### WHAT IS EXPECTED
The data below holds a line containing "According to MACE-MPA-0" and a line containing "According to PBEsol, intermetallic"; please quote exactly those two lines and every line between them, and nothing else.

### RECORD EXCERPTS
compound  symmetry  case  theory  remark  result
monoclinic HfO2  P21/c  Mg on Hf's site next to Sr on Hf's site  HSE  Mg_Hf–Sr_Hf(-4) may not be converged; shallow levels aren't counted  lowest stable charge state q_min -4 e
c-diindium trioxide  -  carbon-tungsten pair (C_O–W_In)  r²SCAN  C_O–W_In(+5) has rearranged away from the named sites; the host may rearrange around C_O–W_In(+5); C_O–W_In(+5) may not be converged; a level of C_O–W_In may be missing  metastable trap level Et − Ev (5+/4+) 0.43 eV
monoclinic Mn3Zn3O8(20-1)  C2/m, No. 12  top layer half a layer of Zn, then Zn and O  r²SCAN  -  surface relaxation Δz of the outer Zn atoms (relative to the slab center, outward positive) -0.13 angstrom
cotunnite-type barium chlorobromide(101)  -  top layer Br, then Ba, from the bulk band edges  r2SCAN+rVV10  -  conduction band minimum below the vacuum level 2.5 eV
Sr3Sn2O7  Cmcm  (111) surface, ending in O over Sr, from the bulk band edges  HSE  -  conduction band minimum below the vacuum level 1.8 eV
chalcopyrite SnBeAs2(001)  -  top layer half a layer of As, then BeSn  r²SCAN  -  surface energy 0.9 J m⁻²
AgMg2AlSe4  I-42m  -  r2SCAN+rVV10  -  minimum aluminum–selenium bond distance d_min 2.39 angstrom; minimum magnesium–selenium bond distance d_min 2.56 angstrom; minimum silver–selenium bond distance d_min 2.66 angstrom
orthorhombic Pd5CaP2(011)  Immm, No. 71  top layer Pd, then P  r²SCAN  -  work function φ 4.5 eV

Calculated properties

F-terminated amorphous Al$_{2}$O$_{3}$ (7.2 F nm⁻²), surface Al atom (bonded to 2 F and 2 O, and to O of the adsorbate; 1.2 Å below the adsorbate-free surface's top heavy atom) beside adsorbed atomic O, θ = 0.90 nm⁻² by PBEsol ΔSCF on r²SCAN+rVV10 geometries (remark: its lab check passed, but had no case like this; one small patch, and a learned potential made the glass; the surface is metastable, as it has a lower form; its calibration, in a metal, may not carry over; a bond of the surface opens) -> E$_{B}$(Al 2p3/2) (adsorbate-free surface E$_{vac}$ = 0, calibrated to one experimental line) 80.30 eV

Simulation summary

r2SCAN+rVV10 gives In₃Sn in Pm3̄m, No. 221 a ρ of 7.40 g/cc, an atomisation energy per atom of 2.80 eV/atom and a density of states at the Fermi level of 0.46 per eV per atom.

r2SCAN+rVV10 gives KAl₂GeAs in P3m1, No. 156 a ρ of 3.32 g/cc, a decomposition energy ΔE_d (compound minus competing phases) of -21 meV atom⁻¹ and an atomisation energy per atom of 3.54 eV/atom.

r2SCAN meta-GGA predicts that ScMgIr₂ in Fm3̄m, No. 225 has a ρ of 12.03 g/cc, a decomposition energy ΔE_d (compound minus competing phases) of 10 meV atom⁻¹, an atomisation energy per atom of 5.76 eV/atom and a density of states at the Fermi level of 0.40 per eV per atom.

r2SCAN+rVV10 gives Zn₄Sn₂SeS₃Cl₈ in Pm, No. 6 a ρ of 3.65 g/cc, a decomposition energy ΔE_d (compound minus competing phases) of 10 meV atom⁻¹ and an atomisation energy per atom of 3.11 eV/atom.

r2SCAN meta-GGA predicts that ThAu₂Sn in P6₃/mmc, No. 194 has a ρ of 13.22 g/cc, a decomposition energy ΔE_d (compound minus competing phases) of -33 meV atom⁻¹, an atomisation energy per atom of 4.73 eV/atom and a density of states at the Fermi level of 0.24 per eV per atom.

r2SCAN+rVV10 predicts that LiSiBS₄ in I4̄, No. 82 has a ρ of 2.28 g/cc, a decomposition energy ΔE_d (compound minus competing phases) of 10 meV atom⁻¹ and an atomisation energy per atom of 4.43 eV/atom.

r2SCAN+rVV10 gives Dy₄Mg₂ZrGeO₁₂ in P1̄, No. 2 a ρ of 7.64 g/cc and a decomposition energy ΔE_d (compound minus competing phases) of 22 meV atom⁻¹.

r2SCAN+rVV10 predicts that V₆SiAs in F4₁32, No. 210 has a ρ of 6.61 g/cc, a decomposition energy ΔE_d (compound minus competing phases) of -4 meV atom⁻¹, an atomisation energy per atom of 5.21 eV/atom and a density of states at the Fermi level of 1.11 per eV per atom.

First-principles data

r²SCAN+U run on ferric sulfate (Fe2(SO4)3) (R-3) finished: hole mass (in the ab plane) = 16 m_e, hole mass (along c) = 8.9 m_e
r²SCAN+rVV10 run on TlLuSe2 (R-3m) finished: hole mass (in the ab plane) = 0.48 m_e, hole mass (along c) = 0.15 m_e
r²SCAN+rVV10 run on TlCl2 (I4_1/a) finished: hole mass (in the ab plane) = 7.7 m_e, hole mass (along c) = 4.5 m_e
r²SCAN+rVV10 run on AcIBr2 (Cmcm) finished: hole mass (along c) = 0.62 m_e, hole mass (along a) = 1.7 m_e, hole mass (along b) = 4.2 m_e
r²SCAN run on LiBiIn2O6 (R3) finished: hole mass (in the ab plane) = 4.5 m_e, hole mass (along c) = 3.8 m_e
r²SCAN run on Cs2Mg(H2P2O7)2·2H2O (P-1) finished: hole mass (at 3° from b) = 19 m_e
r²SCAN+rVV10 run on LiSiH6I (P1) finished: hole mass (at 8° from [01−1]) = 5.3 m_e, hole mass (at 24° from b) = 15 m_e, hole mass (at 10° from the normal to the bc plane) = 21 m_e
r²SCAN run on BaMg2(AsO4)2 (R-3) finished: hole mass (in the ab plane) = 3.2 m_e, hole mass (along c) = 3.1 m_e
r²SCAN run on FeCr2SeS3 (Imm2) finished: hole mass (along b) = 3.1 m_e, hole mass (along a) = 4.5 m_e, hole mass (along c) = 4.6 m_e
r²SCAN run on Ba5Ru2O10 (P6_3/mmc) finished: hole mass (along c) = 9.7 m_e
r²SCAN+rVV10 run on Ag3CuI4 (I-42m) finished: hole mass (in the ab plane) = 0.98 m_e, hole mass (along c) = 0.97 m_e
r²SCAN run on CuNbO3 (R-3c) finished: hole mass (in the ab plane) = 2.9 m_e, hole mass (along c) = 4.2 m_e
r²SCAN+rVV10 run on UO2(C2O4)·3H2O (P2_1/c) finished: hole mass (at 25° from [101]) = 1.4 m_e, hole mass (at 7° from [10−1]) = 14 m_e, hole mass (along b) = 31 m_e
r²SCAN+rVV10 run on SrIBr2 (C2/m) finished: hole mass (along b) = 0.89 m_e, hole mass (at 25° from [101]) = 44 m_e
r²SCAN+rVV10 run on Cs4AgIBr2 (P2/m) finished: hole mass (along b) = 1.3 m_e, hole mass (at 12° from [10−1]) = 15 m_e
r²SCAN+U+rVV10 run on C2H8N2O7V2Zn2 (P2_1) finished: hole mass (along b) = 6.4 m_e, hole mass (at 10° from a) = 11 m_e, hole mass (at 10° from the normal to the ab plane) = 35 m_e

intermetallic Pd2AgCu (space group Fm-3m) by DFT-PBEsol -> density 11.08 g/cc, average nearest-neighbour interatomic distance 2.654 Å, a-axis lattice constant 6.130 Å, ⟨d_NN⟩ (Pd site, 8-fold coordination) 2.654 Å
GaB4N5 (space group R3m) by GFN1-xTB (tight binding) -> conduction-band effective mass 2.86 m_0
PbMgSSe (space group R3m), at 4 GPa by DFT-PBE -> ΔV/V_0 -8.392 %
TiLaO2Se (space group P4/mmm) by MACE-MPA-0 (machine-learned potential) -> B_0 136 GPa
Zn4S3Se (space group P3m1) by PBE+D3 -> conduction-band effective mass 0.16 m_0
intermetallic Hf4Nb (space group P-3m1) by PET-OMat-S (machine-learned potential) (remark: without LO-TO splitting) -> highest Γ-point phonon frequency 186 1/cm
Cd2AsCl (space group P3m1) by PET-OMAD-S+D3(BJ) (machine-learned potential) -> softest optical mode frequency at q = 0 (negative if unstable) 25.30 1/cm
YAlN2 (space group R-3m) by WC -> directional harmonic mean hole mass ⟨1/m_h*⟩⁻¹ 0.447 m_0
Pd4GeSi (space group P-6m2) by PET-OMat-S (machine-learned potential) -> elastic stiffness constant C11 199.4 GPa, elastic stiffness constant C12 217.9 GPa, elastic stiffness constant C13 120.6 GPa, elastic stiffness constant C33 176.4 GPa, elastic stiffness constant C44 45.10 GPa
MgGeO3 (space group R32), (11-20) biaxial strain, ε = -0.8% by DFT-PBE -> conduction-band effective mass 0.30 m_0
calcium barium titanium oxide CaBaTi2O6 (space group Pmm2) by DFT-PBEsol -> formation energy -3.22 eV atom⁻¹
potassium antimonide K4Sb3 (space group Cmcm) by DFT-PBE -> formation energy -0.43 eV atom⁻¹
TaRuS4 (space group P21/c), at 15 GPa by DFT-r2SCAN -> a-axis lattice constant 5.799 Å, unit-cell edge length b 5.626 Å, lattice parameter c 5.683 Å, density 7.349 g/cc, average nearest-neighbour interatomic distance 2.318 Å, shortest Ta–X distance (X in the first shell) 2.376 Å
Al5B2P7 (space group Imm2), -1.5% biaxial strain in the (001) plane by mBJ -> theoretical band gap E_g 1.58 eV
CoIr2Si6 (space group I4/mmm) by DFT-PBEsol -> volume 14.3 Å³/atom
AlB3Sb4 (space group P-43m), +6.75% shear strain between [001] and [110] by DFT-r2SCAN -> average nearest-neighbour interatomic distance 2.335 Å, shortest B–X distance (X in the first shell) 2.296 Å, d_max from B to its first coordination shell 2.402 Å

According to MACE-MPA-0 (machine-learned potential), intermetallic FeAg₃ (Pm3̄m) (remark: not the ground state) has a volume of 17 Å³ per atom.
According to PBEsol+D3(BJ), antifluorite Mg₂Si (under biaxial strain of -0.75% in the (001) plane) has a volume of 20 Å³ per atom. In experiments on unstrained Mg2Si (Fm-3m), the volume is 21.22 Å³/atom (diffraction).
According to PBE, TaRuRhAl (P4mm) has a calculated band gap of 0.0 eV.
At the PET-OMAD-S (machine-learned potential) level, In (Cmce) shows a bulk modulus of 39 GPa. As measured, In (I4/mmm) has a bulk modulus of 41.1 GPa (300 K).
According to PBEsol, intermetallic AgTi₃ (I4/mmm) (in the AgAl₃ lattice) has a resistivity times mean free path, ρλ (in the basal plane) of 9.213 10⁻¹⁶ Ω m² and a resistivity times mean free path, ρλ (along c) of 13.20 10⁻¹⁶ Ω m².
At the PET-OMAD-S (machine-learned potential) level, cubic Na3Sb (Fm-3m) shows a shear modulus (Hill average) of 10.86 GPa, a Young's modulus (Hill average) of 27.89 GPa, an elastic constant C11 of 25.06 GPa, an elastic constant C12 of 19.78 GPa, an elastic constant C44 of 24.94 GPa and a Poisson's ratio (Hill average) of 0.284.
At the PBE level, ordered Sc₀.₅Ga₀.₅N (R3̄m) (under biaxial strain of +1% in the (0001) plane) shows an energy relative to the unstrained cell of 2.981 meV/atom and a mean in-plane stress, positive in tension of 4.605 GPa.
According to PET-OMat-S (machine-learned potential), β-HGaO2 (Pmn21) has a volume of 8 Å³ per atom. Experimentally, HGaO2 (Pnma) has a volume of 8.19 Å³/atom (diffraction).
At the LDA level, Rb3LiI4 (Pm-3m) shows a hole mass (harmonic mean over directions) of 0.915 m_e.
According to WC, AlBN₂ (P3m1) has a hole mass (harmonic mean over directions) of 0.831 m_e.
According to SevenNet-0 (machine-learned potential), AlGa₂N₂P (I4̄m2) has a formation energy of -0.5 eV per atom.
According to HSE06@PBE, potassium lanthanum sulfide (KLaS₂) (R3̄m) (under biaxial strain of +4.5% in the (0001) plane, other dimensions fixed) has a calculated band gap of 3.8 eV. Measurements on KLaS2 (R-3m) find a band gap of 3.82 eV (doped, band edge in photoluminescence excitation).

### RESPONSE AREA
According to MACE-MPA-0 (machine-learned potential), intermetallic FeAg₃ (Pm3̄m) (remark: not the ground state) has a volume of 17 Å³ per atom.
According to PBEsol+D3(BJ), antifluorite Mg₂Si (under biaxial strain of -0.75% in the (001) plane) has a volume of 20 Å³ per atom. In experiments on unstrained Mg2Si (Fm-3m), the volume is 21.22 Å³/atom (diffraction).
According to PBE, TaRuRhAl (P4mm) has a calculated band gap of 0.0 eV.
At the PET-OMAD-S (machine-learned potential) level, In (Cmce) shows a bulk modulus of 39 GPa. As measured, In (I4/mmm) has a bulk modulus of 41.1 GPa (300 K).
According to PBEsol, intermetallic AgTi₃ (I4/mmm) (in the AgAl₃ lattice) has a resistivity times mean free path, ρλ (in the basal plane) of 9.213 10⁻¹⁶ Ω m² and a resistivity times mean free path, ρλ (along c) of 13.20 10⁻¹⁶ Ω m².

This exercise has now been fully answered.